NEW YORK: US government officials plan to meet with executives from auto­makers and lithium miners in early May as part of a first-of-its-kind effort to launch a national electric vehicle supply chain strategy, according to three sources familiar with the matter.

While Volkswagen AG, Tesla Inc and other electric-focused automakers and battery manufacturers are expanding in the US and investing billions in new technology, they are reliant on mineral imports without a major push to develop more domestic mines and processing facilities.

China already dominates the electric vehicle supply chain. It produces nearly two-thirds of the world’s lithium-ion batteries — compared to five per cent for the US — and controls most of the world’s lithium processing facilities, according to data from Benchmark Mine­rals Intelligence, which tracks prices for lithium and other commodities.

US imports of lithium have nearly doubled since 2014 due in part to rising demand from Tesla, SK Innovation Co and others building battery plants in the country, according to the country’s Geological Survey.

“We need to find ways to more efficiently develop our nation’s domestic critical mineral supply because these resources are vital to both our national security and our economy,” North Dakota Senator John Ho­­even, a member of the Senate’s Energy and Natural Resources Committee, said in a statement to Reuters when asked about the meeting.

Hoeven and Senator Lisa Murkowski, chair of the Senate’s energy committee, have been invited to attend the meeting.

WORK INSTRUCTION:
Using the text on the US electric vehicle supply chain, decide whether each statement below agrees with it, answering yes or no and quoting the deciding words exactly.
1. The United States makes a greater share of the world's lithium-ion batteries than China.
2. Lithium imports into the United States have almost doubled since 2014.
3. The meeting with automakers and lithium miners is planned for late May.

INFORMATION:
Values estimated by a neural network (not calculations).

When AgPd2S3 (P-3m1) is calculated with ML-DFT-r2SCAN, the conduction-band effective mass along c is 0.55 m_0.
When AlCr<sub>2</sub>SiGe<sub>2</sub>Te<sub>9</sub> (P-31m) is calculated with ML-r2SCAN+rVV10 and r2SCAN, the polaronic hole mass is 0.56 m_0.
We ran ML-r2SCAN+rVV10 on the (40-1) surface of Al4S3 (C2) and found that its directionally averaged tensile surface stress is 0.54 N/m.
We ran ML-DFT-r2SCAN on PtInTeO6 (P42nm) and found that its interband part of Im ε(ω) at a photon energy of 5 eV is 3.83.
When La<sub>3</sub>Fe<sub>2</sub>Ge<sub>4</sub> (C2/m) is calculated with ML-DFT-r2SCAN, the −ε<sub>1</sub>/ε<sub>2</sub> at 633 nm is 0.00.
We ran ML-r2SCAN+U on Ba5Mn3Mo2O15 (R-3m) and found that its mean atomic volume is 13.8 Å3/atom.
We ran ML-r2SCAN with HSE06 band edges on a GdB<sub>2</sub> contact to SiGe(110) (remark: this method failed a lab check; 4f levels left out) and found that its hole Schottky barrier is 0.37 eV.
We ran ML-r2SCAN + SOC on N<sub>2</sub>TeBa<sub>2</sub> (R-3m) and found that its SOC-induced valence-band spin splitting is 0.00 meV.
When Sn<sub>15</sub>Rb<sub>17</sub>NO<sub>2</sub> (P-1) is calculated with ML-DFT-r2SCAN, the r2SCAN-calculated gap in the absence of spin-orbit effects is 0.85 eV.
When Sc4CNS2 (P-3m1) is calculated with ML-DFT-r2SCAN, the dielectric loss factor ε″ at 633 nm wavelength is 5.9.
When Ni<sub>2</sub>TiOF<sub>6</sub> (Cc) is calculated with ML-DFT-HSE06, the magnetic moment is 0.000 μB/atom.
We ran ML-DFT-r2SCAN on V<sub>6</sub>Be<sub>6</sub>N (Fd-3m) and found that its mean atomic volume is 9.98 Å3/atom.
When SrCu<sub>3</sub>In<sub>4</sub> (P4/mmm) is calculated with ML-DFT-r2SCAN, the interband ε<sub>2</sub> averaged over 800–2500 nm is 36.1.
We ran ML-DFT-r2SCAN on NiSc<sub>2</sub>O<sub>4</sub> (Pnma) and found that its highest LO phonon frequency at Γ is 718 1/cm.
We ran ML-r2SCAN+rVV10 on a film of TmN(100) [Fm-3m] on Cu<sub>3</sub>PSe<sub>4</sub>(110) [Pmn2<sub>1</sub>] and found that its potential step due to the interface dipole is -1.02 eV.
When Ca<sub>2</sub>Cu<sub>4</sub>SbAs<sub>3</sub> (P-4m2) is calculated with ML-DFT-r2SCAN, the stiffness matrix element C<sub>44</sub> is 31.3 GPa.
NaI(110) (Fm-3m)/InGaSb₂(100) (P-4m2) [zincblende (110)]
functional: ML-r2SCAN+rVV10 with HSE06 band edges
valence-band edge of NaI above that of InGaSb₂: -2.48 eV

P-43m Cu3TaSe4(110) on P63/mmc WSe2(0001)
functional: ML-r2SCAN+rVV10 with HSE06 band edges
valence-band edge of Cu₃TaSe₄ above that of WSe₂: 0.34 eV

Fm-3m HgF2(100) on P21 Te2O5(100)
functional: ML-r2SCAN+rVV10 with HSE06 band edges
valence-band edge of HgF₂ above that of Te₂O₅: -0.14 eV

TiO₂(112) (I4₁/amd)/InSb(111)A (F-43m)
functional: ML-r2SCAN+rVV10 with HSE06 band edges
valence-band edge of TiO₂ above that of InSb: -3.49 eV

Ba₅Sb₄(001) (Cmce)/BaTe(100) (Fm-3m)
functional: ML-r2SCAN+rVV10 with HSE06 band edges
valence-band edge of Ba₅Sb₄ above that of BaTe: 1.37 eV

Bi₂S₃(100) (Pnma)/GaAs(110) (F-43m)
functional: ML-r2SCAN+rVV10 with HSE06 band edges
valence-band edge of Bi₂S₃ above that of GaAs: -1.58 eV

GaS(0001) (P6₃/mmc)/CaO(100) (Fm-3m)
functional: ML-r2SCAN+rVV10 with HSE06 band edges
valence-band edge of GaS above that of CaO: -0.68 eV

R-3m BaGeF6(11-20) on R-3m LiRhO2(0001)
functional: ML-r2SCAN+rVV10 with HSE06 band edges
valence-band edge of BaGeF₆ above that of LiRhO₂: -5.94 eV

R-3c AlF3(10-11) on R-3m RbLaO2(0001)
functional: ML-r2SCAN+rVV10 with HSE06 band edges
valence-band edge of AlF₃ above that of RbLaO₂: -7.25 eV

BaSnF₆(11-20) (R-3)/GaAs(111)B (F-43m)
functional: ML-r2SCAN+rVV10 with HSE06 band edges
valence-band edge of BaSnF₆ above that of GaAs: -6.62 eV

MoTe₂(0001) (P6₃/mmc)/RbLuO₂(0001) (R-3m)
functional: ML-r2SCAN+rVV10 with HSE06 band edges
valence-band edge of MoTe₂ above that of RbLuO₂: -0.20 eV

InGaSb₂(100) (P-4m2) [zincblende (110)]/CuInSe₂(110) (I-42d)
functional: ML-r2SCAN+rVV10 with HSE06 band edges
valence-band edge of InGaSb₂ above that of CuInSe₂: 0.67 eV

Li₂PdO₂(001) (Immm)/BaTe₂(101) (I4/mcm)
functional: ML-r2SCAN+rVV10 with HSE06 band edges
valence-band edge of Li₂PdO₂ above that of BaTe₂: -1.57 eV

Na₂S₅(110) (Pnma)/AlInP₂(100) (P-4m2) [zincblende (110)], coincidence cell 4
functional: ML-r2SCAN+rVV10 with HSE06 band edges
valence-band edge of Na₂S₅ above that of AlInP₂: -0.56 eV

Ar(111) (Fm-3m)/TaON(100) (P2₁/c)
functional: ML-r2SCAN+rVV10 with HSE06 band edges
valence-band edge of Ar above that of TaON: -3.43 eV

P-3m1 ZrSe2(0001) on P31c Si3N4(10-10)
functional: ML-r2SCAN+rVV10 with HSE06 band edges
valence-band edge of ZrSe₂ above that of Si₃N₄: 0.57 eV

{"compound": "Ga3VO6", "space_group": "R3", "method": "ML-r2SCAN+U", "modulus of rigidity [GPa]": 87}
{"compound": "YCr2F6", "space_group": "Immm", "method": "ML-r²SCAN", "modulus of rigidity [GPa]": 28}
{"compound": "ErGaB4", "space_group": "I4/mmm", "method": "ML-r²SCAN", "modulus of rigidity [GPa]": 104}
{"compound": "Ta2NbPt3", "space_group": "Pmma", "method": "ML-r²SCAN", "modulus of rigidity [GPa]": 123}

{"compound": "La2Ni2Sn", "space_group": "Immm", "system": "(001) surface", "method": "ML-r2SCAN", "electron work function [eV]": 1.99}
{"compound": "(110) PdRuO4 surface", "space_group": "No. 65", "method": "ML-r2SCAN", "electron work function [eV]": 6.43}
{"compound": "(71-1) BaTi4Mn9In2Si4 surface", "space_group": "No. 12", "method": "ML-r2SCAN", "electron work function [eV]": 3.63}
{"compound": "(110) V4Mn3W surface", "space_group": "No. 47", "method": "ML-r2SCAN", "electron work function [eV]": 4.48}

Within ML-r2SCAN+rVV10, C12H15ClFN (space group P21, No. 4) is found to have an electron effective mass of 5.6 electron masses.
Within ML-HSE, H in an interstitial position in Ag2CdGeTe2Se2 (space group C2, No. 5) (remark: further charges may be stable) is found to have a transition level above valence band (+1/0) of 0.78 eV.
Pnma NdGaO3(001) on P213 RuGe(110) was studied in ML-r2SCAN+rVV10 (remark: this method failed a lab check), where its work of separation equals 1.65 J/m².
The (310) surface of Ni-Ir compound NiIr2 (space group C2/m, No. 12) was studied in ML-RPBE, where its adsorption energy of H by RPBE equals -0.42 eV.
The (001) surface of InAsO4·H2O (space group P-1) (from the bulk band edges) was studied in ML-HSE, where its ionization energy equals 8.74 eV.
Within ML-HSE, Ba4P2TeO12 (space group R3m, No. 160) is found to have an electronic permittivity of 3.10.
RhGa on O-terminated diamond(110) was studied in ML-r2SCAN with HSE06 band edges (remark: this method failed a lab check), where its electron barrier equals 3.79 eV.
KCu2AlP2O9 (space group Cmcm, No. 63) was studied in ML-r2SCAN+U, where its formation energy equals -2.27 eV per atom.
CaGe2 on O-terminated diamond(111) was studied in ML-r²SCAN, where its interface energy equals -4.90 J/m².
Within ML-r²SCAN, RbGd(CF2)4 (space group C2/c, No. 15) is found to have an electron effective mass of 37 electron masses.
Within ML-r²SCAN, the Ca-Ir-In compound CaIr2In9 (space group P6/mmm, No. 191) is found to have a phonon-limited resistivity at 300 K of 35.3 μΩ cm.
Within ML-HSE06 + spin-orbit coupling, the Ga0.1875Al0.8125P/AlAs interface, strained to GaAs (001) (remark: this method failed a lab check) is found to have an electron barrier from the first layer into the second of 0.35 eV.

ANSWER SECTION:
1. No: "It produces nearly two-thirds of the world’s lithium-ion batteries — compared to five per cent for the US"
2. Yes: "US imports of lithium have nearly doubled since 2014"
3. No: "in early May"